Stupid RCU Tricks: Memory Ordering and Grace Periods

Here is the scenario again:

CPU 0CPU 1CPU 2CPU 3
rcu_read_lock();
r1 = A;
r2 = B;
rcu_read_unlock();
r3 = B;
synchronize_rcu();
r4 = A;
A = 1; B = 1;

What can we say about the values of r1, r2, r3, and r4? In particular, once execution is complete, can this counter-intuitive result occur?

r1 == 1 && r2 == 0 && r3 == 1 && r4 == 0

In other words, can CPUs 0 and 1 see CPU 2's and CPU 3's stores as having happened in opposite orders?

Given that both the compiler and the CPU are within their rights (at least as far as the Linux kernel is concerned) to reorder CPU 0's loads, it is quite tempting to say “yes.” But we should instead take this question one step at a time, using the fundamental property of RCU.

Let's start by assuming that r3 == 1 && r4 == 0. This is simple enough: the store to B happened before CPU 1's load from B (and thus before the grace period) and the store to A happened after CPU 1's load from A (and thus after the grace period). Then r1 == 1 implies that CPU 0's load from A sees CPU 2's store. Because this store happened after the grace period, CPU 0's load must also have happened after the grace period.

However, the fundamental property of RCU says that if part of an RCU read-side critical section comes after a given grace period, none of that same critical section can come before that same grace period. This implies that CPU 0's load from B cannot precede the grace period.
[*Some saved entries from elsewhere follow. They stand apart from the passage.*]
Throughout this document, values are a machine-learned model's estimates of what the named functional would produce, not calculations or measurements. Some random noise has been added.

Method: surrogate r²SCAN; property: segregation energy per dopant atom; structure: a single N atom replacing Si placed at the Ga (α-gallium)-on-Si(111) interface (remark: an idealized interface); value: about -1.5 eV.
For reference, the surrogate r²SCAN interface segregation energy (lowest-energy interface site minus semiconductor bulk site) for N occupying one Ge site where HfSi$_2$ meets Ge(110) (remark: an idealized interface) is about -2.63 eV.
Modelling Cl at an interstitial site located at the Si(110)/FeCo$_2$Si boundary (remark: an idealized interface) with surrogate r²SCAN, one finds that the interfacial segregation energy is -3.75 eV.
In this work, the segregation energy per atom (most stable interface position minus a position inside the semiconductor) for one Ti atom in an interstitial position at the interface between Nb$_3$Ge (A15) and Si(111) (remark: an idealized interface) at the surrogate r²SCAN level is about -3.0 eV.
The table lists the surrogate r²SCAN interface segregation energy (lowest-energy interface site minus semiconductor bulk site) for Zn on the Si sublattice at the amorphous Sn$_{0.6}$Zn$_{0.4}$O$_{1.6}$/Si(001) interface (remark: an idealized interface; a learned potential made the glass) as -2.15 eV.
The interfacial segregation energy obtained with surrogate r²SCAN for an extra Zr atom between lattice sites at the buried interface of Ta$_3$Sn-covered Si(110) (remark: an idealized interface) is -2.8 eV.
For interstitial Cr located at the Si(110)/CaSi (CrB type) boundary (remark: an idealized interface), the surrogate r²SCAN bulk-to-interface transfer energy (dopant energy at the best interface site minus that in the semiconductor) is about -0.54 eV.
Method: surrogate r²SCAN; property: segregation energy (dopant energy at the best interface site minus that inside the semiconductor); structure: the Al-on-Si substitution placed at the Pt$_3$Pb-on-Si(001) interface (remark: an idealized interface); value: -1.91 eV.
Our surrogate r²SCAN estimate of the solute segregation energy (energy with the dopant at its preferred interface site less that with it in the semiconductor) for an extra Mo atom between lattice sites at the Si(001) face beneath a layer of TiNi$_2$Ga (relaxed from COD 1522461) (remark: an idealized interface) is -2.1 eV.
In the surrogate r²SCAN description of a single F interstitial at the boundary between Si(001) and a film of Ta$_2$B (relaxed from COD 1511330) (remark: an idealized interface), the dopant segregation energy (positive if the dopant prefers the semiconductor interior to every interface site) is -1.2 eV.
System: PdGe on Si(111) with interstitial Ti at the interface (remark: an idealized interface); functional: surrogate r²SCAN; segregation energy (final minus initial energy as the dopant leaves the semiconductor interior for the best interface site): -1.8 eV.
The table lists the surrogate r²SCAN minimum segregation energy (interface minus semiconductor interior, at the most favourable site) for C on the Si sublattice at the boundary between Si(110) and a film of Gd$_3$Si$_5$ (AlB2 type with ordered vacancies) (remark: an idealized interface) as -1.6 eV.
Machine-learning estimates, not calculations

Q: What does surrogate r2SCAN+rVV10 give for orthorhombic Mo<sub>2</sub>C(101) on cubic NiAl(111)?
A: The interfacial work of separation is 4.27 J/m2.

Task: estimate the surrogate r2SCAN+rVV10 result for Sn(100) bonded to Si-terminated RuSi(111) (caesium chloride type) (remark: this method has passed no lab check, and failed one on pairs that react).
Answer: interfacial work of separation 1.57 J/m2

Task: estimate the surrogate r2SCAN+rVV10 result for cubic Pd<sub>3</sub>Sn(111) on TiSi<sub>2</sub>(010) (Fddd).
Answer: interfacial work of separation 3.15 J/m2

Task: estimate the surrogate r2SCAN+rVV10 result for CoAl(110) bonded to ScB<sub>2</sub>(10−11) (aluminium diboride type) (remark: this method has passed no lab check, and failed one on pairs that react).
Answer: interfacial work of separation 3.37 J/m2

Q: What does surrogate r2SCAN+rVV10 give for monoclinic Ba<sub>3</sub>P<sub>14</sub>(010) on cubic Ca<sub>3</sub>SnO(110)?
A: The interfacial work of separation is 0.9 J/m2.

Q: What does surrogate r2SCAN+rVV10 give for tetragonal CdSiAs<sub>2</sub>(101) on cubic Ge(110)?
A: The interfacial work of separation is 1.31 J/m2.

Q: What does surrogate r2SCAN+rVV10 give for orthorhombic NiFe<sub>2</sub>O<sub>4</sub>(100) [spinel (110)] on cubic SrZrO<sub>3</sub>(110)?
A: The interfacial work of separation is 3.13 J/m2.

Q: What does surrogate r2SCAN+rVV10 give for cubic SrHg(111) on monoclinic NbTe<sub>2</sub>(20-1)?
A: The interfacial work of separation is 1.21 J/m2.

Q: What does surrogate r2SCAN+rVV10 give for Fm-3m TaC(100) on F-43m InP(110) (remark: this method failed a lab check: work of separation)?
A: The interfacial work of separation is 0.87 J/m2.

Q: What does surrogate r2SCAN+rVV10 give for trigonal Ta<sub>2</sub>C(0001) on rhombohedral Pt<sub>2</sub>Te<sub>3</sub>(0001)?
A: The interfacial work of separation is 2.17 J/m2.

Q: What does surrogate r2SCAN+rVV10 give for Cmcm Pd3S(001) on P63/mmc Ti2AlC(0001)?
A: The interfacial work of separation is 4.42 J/m2.

Task: estimate the surrogate r2SCAN+rVV10 result for Ia-3 Tm2O3(110) on Pm-3m SrMnO3(110).
Answer: interfacial work of separation 1.47 J/m2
Surrogate-model predictions

beta-Ga2O3 [C2/m], Ti on Ga's site next to interstitial F; estimated hybrid DFT (HSE06) (remark: shallow levels aren't counted); E(0/-) - E_VBM: 4.05 eV
monoclinic O₂Zr [P2₁/c], (Niᵢ–In_{Zr}) defect complex; estimated hybrid DFT (HSE06) (remark: shallow levels aren't counted); E(0/-) - E_VBM: 3.42 eV
α-quartz SiO2 [P3221], Lu on Si's site next to Lu on Si's site; ML-hybrid DFT (HSE06) (remark: shallow levels aren't counted); E(-/2-) - E_VBM: 3.55 eV
α-Al₂O₃, (Beᵢ–Ni_{Al}) defect complex; ML-predicted hybrid DFT (HSE06) (remark: shallow levels aren't counted); E(0/-) - E_VBM: 6.05 eV
h-BN [P63/mmc], Lu on B's site next to Si on B's site; ML-hybrid DFT (HSE06) (remark: shallow levels aren't counted); E(0/-) - E_VBM: 3.78 eV
HfO2 [Pca21], S on O's site next to Sr on Hf's site; ML-hybrid DFT (HSE06) (remark: shallow levels aren't counted); E(4+/2+) - E_VBM: 1.58 eV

Surrogate-model predictions

| Crystal | Method | Remark | Work of separation [J/m²] |
|---|---|---|---|
| CaO(100) on an AlN(10-10) substrate | ML-estimated r2SCAN+rVV10 | - | 1.38 |
| InGaAs$_2$(001) [zincblende (100)] on an OsP$_2$(101) substrate | ML-estimated r2SCAN+rVV10 | - | 1.7 |
| Ti$_3$Se$_4$(10-10) on a cubic HfO$_2$(110) substrate | ML-estimated r2SCAN+rVV10 | this method failed a lab check: work of separation | 1.81 |
| YAlO$_3$(100) on an InSe(0001) (P-6m2) substrate | ML-estimated r2SCAN+rVV10 | - | 0.33 |
| Mo(111) on a SrUO$_4$(01-12) substrate | ML-estimated r2SCAN+rVV10 | this method failed a lab check: work of separation | 2.27 |
| ZnTe(110) on a FeSi(110) substrate | ML-estimated r2SCAN+rVV10 | - | 1.64 |
| Ti$_2$C(100) on a CsAu(100) substrate | ML-estimated r2SCAN+rVV10 | this method failed a lab check: work of separation | 1.6 |
| R-3 CaSnO3(10-14) on Pnma PrScO3(100) | ML-estimated r2SCAN+rVV10 | - | 2.17 |
| Co$_2$MnAl(111) on a BAs(111)A substrate | ML-estimated r2SCAN+rVV10 | this method failed a lab check: work of separation | 3.75 |
| P63/mmc La(0001) on Pnma SrV2O6(001) | ML-estimated r2SCAN+rVV10 | this method failed a lab check: work of separation | 2.18 |
| TiN(100) on a MnO$_2$(110) substrate | ML-estimated r2SCAN+rVV10 | this method failed a lab check: work of separation | 2.64 |
| Ti$_2$GaN(0001) on a CaI$_2$(0001) substrate | ML-estimated r2SCAN+rVV10 | this method failed a lab check: work of separation | 0.33 |
| InGaSb$_2$(001) [zincblende (100)] on a SnF$_3$(100) substrate | ML-estimated r2SCAN+rVV10 | - | 0.55 |
| RbGeI$_3$(110) on a RbErO$_2$(0001) substrate | ML-estimated r2SCAN+rVV10 | - | 0.26 |
| Mo(111) on a ZrH$_2$(101) substrate | ML-estimated r2SCAN+rVV10 | - | 2.85 |
| Ti$_2$InN(0001) on a TlInSe$_2$(100) substrate | ML-estimated r2SCAN+rVV10 | this method failed a lab check: work of separation | 2.31 |
| Pd$_{20}$Te$_7$(01-12) on an YGe$_3$(010) substrate | ML-estimated r2SCAN+rVV10 | - | 3.07 |
| LiPd(0001) on a SnSb$_2$Te$_4$(0001) substrate | ML-estimated r2SCAN+rVV10 | this method failed a lab check: work of separation | 1.47 |
| NbIr(110) on a MoSi$_2$(101) substrate | ML-estimated r2SCAN+rVV10 | - | 4.84 |
| cubic GeTe(100) on a rhombohedral LaAlO$_3$(11-20) substrate | ML-estimated r2SCAN+rVV10 | - | 0.6 |
| VNi$_3$(001) on a ZnAl$_2$O$_4$(100) substrate | ML-estimated r2SCAN+rVV10 | this method failed a lab check: work of separation | 3.01 |
| Pm-3m TaIr3(100) on F-43m CdTe(110) | ML-estimated r2SCAN+rVV10 | this method failed a lab check: work of separation | 2.4 |
| Nb$_5$B$_6$(010) on a Mo(111) substrate | ML-estimated r2SCAN+rVV10 | - | 4.75 |
| Nb(110) on TiSi2(010) (C54 structure) | ML-estimated r2SCAN+rVV10 | this method has passed no lab check, and failed one on pairs that react | 3.93 |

Surrogate-model predictions

formula & theory & remark & work of separation [J/m²] \\
\hline
film of SrO2(001) (I4/mmm) on BaTe3(001) (P-421m) & ML-r2SCAN+rVV10 & - & 0.24 \\
Im-3m Li(100) on Pm-3m CoGa(111) & ML-r2SCAN+rVV10 & - & 2.62 \\
film of ZrW2(110) (Fd-3m) on MgBe2N2(0001) (P-3m1) & ML-r2SCAN+rVV10 & this method failed a lab check: work of separation & 1.95 \\
Pd(001) bonded to Ca-terminated CaTiO3(010) & ML-r2SCAN+rVV10 & this method failed a lab check: a work of adhesion's change between two substrates & 1.39 \\
film of Sr3V2O8(0001) (R-3m) on Te2O5(10-1) (P21) & ML-r2SCAN+rVV10 & - & 0.71 \\
film of YMg(110) (Pm-3m) on ZrGe2(010) (Cmcm) & ML-r2SCAN+rVV10 & - & 2.92 \\
Fd-3m LaMg2(111) on Fm-3m TaC(100) & ML-r2SCAN+rVV10 & - & 2.12 \\
R-3m SrUO4(01-12) on P42/mnm TiO2(110) & ML-r2SCAN+rVV10 & - & 1.25 \\
film of ZrRu(100) (Pm-3m) on TiB(101) (Pnma) & ML-r2SCAN+rVV10 & - & 5.17 \\
film of Cu3Au(100) (Pm-3m) on Cs2S(100) (Pnma) & ML-r2SCAN+rVV10 & this method failed a lab check: work of separation & 0.53 \\
Al(001) bonded to IrO2(110) & ML-r2SCAN+rVV10 & this method has passed no lab check, and failed one on pairs that react & 3.86 \\
film of YB2(10-11) (P6/mmm) on MoSi2(001) (I4/mmm) & ML-r2SCAN+rVV10 & - & 2.73 \\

Machine-learning estimates, not calculations

With ML-predicted HSE06, we obtain for Sn on the Hf site paired with Sr substituting for Hf in polar orthorhombic HfO2 a neutral complex dissociation energy of 0.42 eV.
Estimated by a model fitted to DFT

ML-estimated HSE06 gives the V_O-Cu_i complex in alpha-Al2O3 a stabilization energy of the pair in v_O(+2) + Cu_i(+2) → v_O–Cu_i(+4) of -1.04 eV. surrogate HSE06 gives a complex of one C atom in place of a host Ga atom and substitutional Ca on the Ga site at nearest-neighbour separation in wurtzite GaN (P63mc) a complex binding energy, C_Ga(+1) + Ca_Ga(0) → C_Ga–Ca_Ga(+1) of 1.52 eV. ML-estimated r2SCAN predicts that Cr_i(+1) in polar orthorhombic HfO2 has a kinetic barrier to long-range diffusion of 2.58 eV. surrogate HSE06 predicts that the Ge_Si-Cu_i pair in 4H-SiC (P63mc) has a defect-pair binding energy for Ge_Si(0) + Cu_i(+1) → Ge_Si–Cu_i(+1) of 0.09 eV. ML-predicted HSE06 predicts that substitutional In on the Hf sublattice next to Na at a Hf site in HfZrO4 (Pc) (an ordered alloy) (remark: shallow levels aren't counted) has a location of ε(0/-1) above the valence band edge of 0.99 eV.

README: all listed values are machine-learned estimates of what the stated method would give and should not be cited as calculations or measurements. Some random noise has been added.

Estimated DFT-HSE06 predicts the E_bind (neutral pair from neutral constituents, positive = bound) for Bi on Si's site next to Y on Si's site in diamond cubic Si (Fd-3m) to be 2.2 eV.
Method: estimated DFT-r2SCAN; property: relaxed adhesion energy (work per area to split the interface, minimized over which surface keeps the impurity); structure: In(101) deposited over 6.2e14 atoms/cm² of Cl on C54-type TiSi2(010) (remark: not checked against measurements); value: about 0.4 J m-2.
Using estimated DFT-HSE06, we find that the binding energy (positive if they attract) (between neutral defects) for As on Ge's site next to Cl on Ge's site in diamond-cubic Ge (Fd-3m) is about 0.9 eV.
For RuAl(110) deposited over Cl at a coverage of 0.83 ML on WC-terminated W2C(110) (remark: not checked against measurements), the relaxed work of separation (impurity left on the energetically preferred surface) expected from estimated DFT-r2SCAN is 1.5 J m-2.
We report the estimated DFT-r2SCAN interfacial work of separation for Mg(0001) on B-terminated ScB2(11-21) with 4.0e14 atoms/cm² of O trapped beneath the film (remark: not checked against measurements) as about 2.44 J m-2.

Estimated by a model fitted to DFT

Calculations on Ni(111) deposited on B-terminated aluminium diboride-type HfB<sub>2</sub>(0001) with ML-r2SCAN+rVV10 (remark: this method has passed no lab check, and failed one on pairs that react) yield a work of separation of 5.24 J/m².
Calculations on NbC(100)/Ca<sub>3</sub>SiO(001) with ML-r2SCAN+rVV10 (remark: this method failed a lab check: work of separation) yield a work of separation of 1.09 J/m².
Calculations on Na(110) deposited on B-type pentoxide-type Ta<sub>2</sub>O<sub>5</sub>(110) with ML-r2SCAN+rVV10 (remark: this method failed a lab check: a work of adhesion's change between two substrates) yield a work of separation of 1.26 J/m².
With ML-r2SCAN+rVV10, we obtain for TeO<sub>3</sub>(01-12)/triclinic HfZrO<sub>4</sub>(001) [baddeleyite (001)] a work of separation of 3.16 J/m².
Calculations on Pbam Ru5Si3(110) on P6/mmm LaZn5(10-10) with ML-r2SCAN+rVV10 yield a work of separation of 3.61 J/m².
Calculations on cubic TaN(100)/ZrB<sub>2</sub>(0001) with ML-r2SCAN+rVV10 yield a work of separation of 4.48 J/m².
Calculations on Nb<sub>3</sub>Pt(110)/hexagonal CdSe(11-20) with ML-r2SCAN+rVV10 (remark: this method failed a lab check: work of separation) yield a work of separation of 2.22 J/m².
Calculations on Pm-3m TmIn3(100) on F-43m SiC(100) with ML-r2SCAN+rVV10 (remark: this method failed a lab check: work of separation) yield a work of separation of 3.73 J/m².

Calculated results with some random noise added

compound & case & theory & complex binding energy, F_O(-1) + Y_Zr(-1) → F_O–Y_Zr(-2) [eV] \\
\hline
Hf0.5Zr0.5O2 in hafnia's polar orthorhombic form, with Hf and Zr in alternate (001) planes & 1NN complex of Y on the Zr sublattice with substitutional F on the O site & approximate HSE06 & 0.03 \\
Machine-learning estimates, not calculations

## Ru (0001)/HfSi (210) stack
ML-estimated r2SCAN+rVV10 results
remark: this method has passed no lab check, and failed one on pairs that react
separation work: 4.24 J/m²

## Na (110)/Li₂O (111) stack
ML-estimated r2SCAN+rVV10 results
remark: this method failed a lab check: a work of adhesion's change between two substrates
separation work: 0.24 J/m²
Machine-learning estimates, not calculations

ScAl₃(111) (Pm3̄m)/BaAl₂O₄(0001) (P6₃22) interface; surrogate r2SCAN+rVV10 (remark: this method failed a lab check: work of separation); W_sep 1.6 J/m2
Mn₃Ga(001) (I4/mmm)/Pb(110) (Fm3̄m) interface; surrogate r2SCAN+rVV10; W_sep 1.8 J/m2
O-ended PtCoO₂(011̄1) (delafossite structure) covered by Ta(110); surrogate r2SCAN+rVV10 (remark: this method has passed no lab check, and failed one on pairs that react); W_sep 4.5 J/m2
P42/mnm RuO2(110) on P42/mnm NiF2(110); surrogate r2SCAN+rVV10 (remark: this method failed a lab check: work of separation); W_sep 2.1 J/m2
Nb₂C(011̄1) (anti-CdI2 structure) covered by Al₃Sc(111); surrogate r2SCAN+rVV10 (remark: this method has passed no lab check, and failed one on pairs that react); W_sep 3.1 J/m2
Ta₅N₆(101̄0) (P6₃/mcm)/Ca₂SiO₄(100) (Pnma) interface; surrogate r2SCAN+rVV10 (remark: this method failed a lab check: work of separation); W_sep 1.5 J/m2
Pm-3m TmTl(110) on Fd-3m ScNi2(100); surrogate r2SCAN+rVV10; W_sep 2.8 J/m2
P-6m2 MoP(10-11) on R-3c Ga2O3(0001); surrogate r2SCAN+rVV10 (remark: this method failed a lab check: work of separation); W_sep 1.5 J/m2
YGe(010) (Cmcm)/Si₃N₄(101̄0) (P6₃/m) interface; surrogate r2SCAN+rVV10 (remark: this method failed a lab check: work of separation); W_sep 2.5 J/m2
Cmcm Gd3NbO7(010) on Fm-3m NaF(100); surrogate r2SCAN+rVV10; W_sep 0.6 J/m2
NdSe(100) (Fm3̄m)/BaBiO₃(101̄) (C2/m) interface; surrogate r2SCAN+rVV10 (remark: this method failed a lab check: work of separation); W_sep 2.8 J/m2
PbS(100) (Fm3̄m)/YPtSb(100) (F4̄3m) interface; surrogate r2SCAN+rVV10; W_sep 1 J/m2
As(0001) (R3̄m)/NaNO₃(0001) (R3̄c) interface; surrogate r2SCAN+rVV10 (remark: this method failed a lab check: work of separation); W_sep 0.2 J/m2
LaZn₅(101̄0) (P6/mmm)/MgGeAs₂(110) (I4̄2d) interface; surrogate r2SCAN+rVV10 (remark: this method failed a lab check: work of separation); W_sep 2 J/m2
Ti₃AlC₂(0001) (P6₃/mmc)/ZrO₂(100) (Pca2₁) interface; surrogate r2SCAN+rVV10 (remark: this method failed a lab check: work of separation); W_sep 3.3 J/m2
P63/mmc RhTe(10-10) on P21/c SrNb2O6(010); surrogate r2SCAN+rVV10 (remark: this method failed a lab check: work of separation); W_sep 0.4 J/m2
Ca₃GeO(011) (Imma)/SnSe₂(0001) (P3̄m1) interface; surrogate r2SCAN+rVV10; W_sep 1.7 J/m2
Ni₃Se₂(101̄1) (R32)/BaTiO₃(110) (P4mm) interface; surrogate r2SCAN+rVV10 (remark: this method failed a lab check: work of separation); W_sep 0.9 J/m2
Ce(111) on Mo2C(110) (ζ-Fe2N structure); surrogate r2SCAN+rVV10 (remark: this method has passed no lab check, and failed one on pairs that react); W_sep 4 J/m2
NiSb₂(010) (Pnnm)/TlSbTe₂(112̄0) (R3̄m) interface; surrogate r2SCAN+rVV10 (remark: this method failed a lab check: work of separation); W_sep 0.5 J/m2
HfW₂(111) (Fd3̄m)/CoSi(111) (P2₁3) interface; surrogate r2SCAN+rVV10; W_sep 5 J/m2
InGaO₃(101̄0) (P6₃/mmc)/YVO₄(110) (I4₁/amd) interface; surrogate r2SCAN+rVV10; W_sep 1 J/m2
ZrPtGe(100) (Pnma)/NaYS₂(101̄4) (R3̄m) interface; surrogate r2SCAN+rVV10 (remark: this method failed a lab check: work of separation); W_sep 1.7 J/m2
WSi₂(110) (I4/mmm)/Ba₂NF(101̄4) (R3̄m) interface; surrogate r2SCAN+rVV10 (remark: this method failed a lab check: work of separation); W_sep 1.6 J/m2
C2/m Ni3Sn4(001) on P63/mmc Hf(10-11); surrogate r2SCAN+rVV10; W_sep 3.4 J/m2
HfO₂(101) (P4₂/nmc)/Mg₃NF₃(100) (Pm3̄m) interface; surrogate r2SCAN+rVV10; W_sep 1.3 J/m2
Na₃Sb(0001) (P6₃/mmc)/AgI(100) (F4̄3m) interface; surrogate r2SCAN+rVV10; W_sep 0.6 J/m2
ThTe(111) (Pm3̄m)/Ta₂GaC(0001) (P6₃/mmc) interface; surrogate r2SCAN+rVV10; W_sep 2.9 J/m2
F-43m BeTe(111)B on P-3m1 ThCu2P2(0001); surrogate r2SCAN+rVV10; W_sep 1.1 J/m2
NbAs(101) (I4₁md)/Ag₂F(011̄1) (P3̄m1) interface; surrogate r2SCAN+rVV10; W_sep 2.2 J/m2
Fm-3m Ni(100) on Pa-3 MgTe2(100); surrogate r2SCAN+rVV10 (remark: this method failed a lab check: work of separation); W_sep 1.8 J/m2
Ni₃P(110) (I4̄)/CoSn₂(100) (I4/mcm) interface; surrogate r2SCAN+rVV10; W_sep 1.8 J/m2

Because we know that CPU 3's store to B happened before the grace period, CPU 0's load from B must see the results of that store, so that r2 will be equal to the value 1, not 0.

Therefore, the above counter-intuitive result is prohibited, even though both the CPU and the compiler would be within their rights (at least as far as the Linux kernel is concerned) to reorder CPU 0's loads.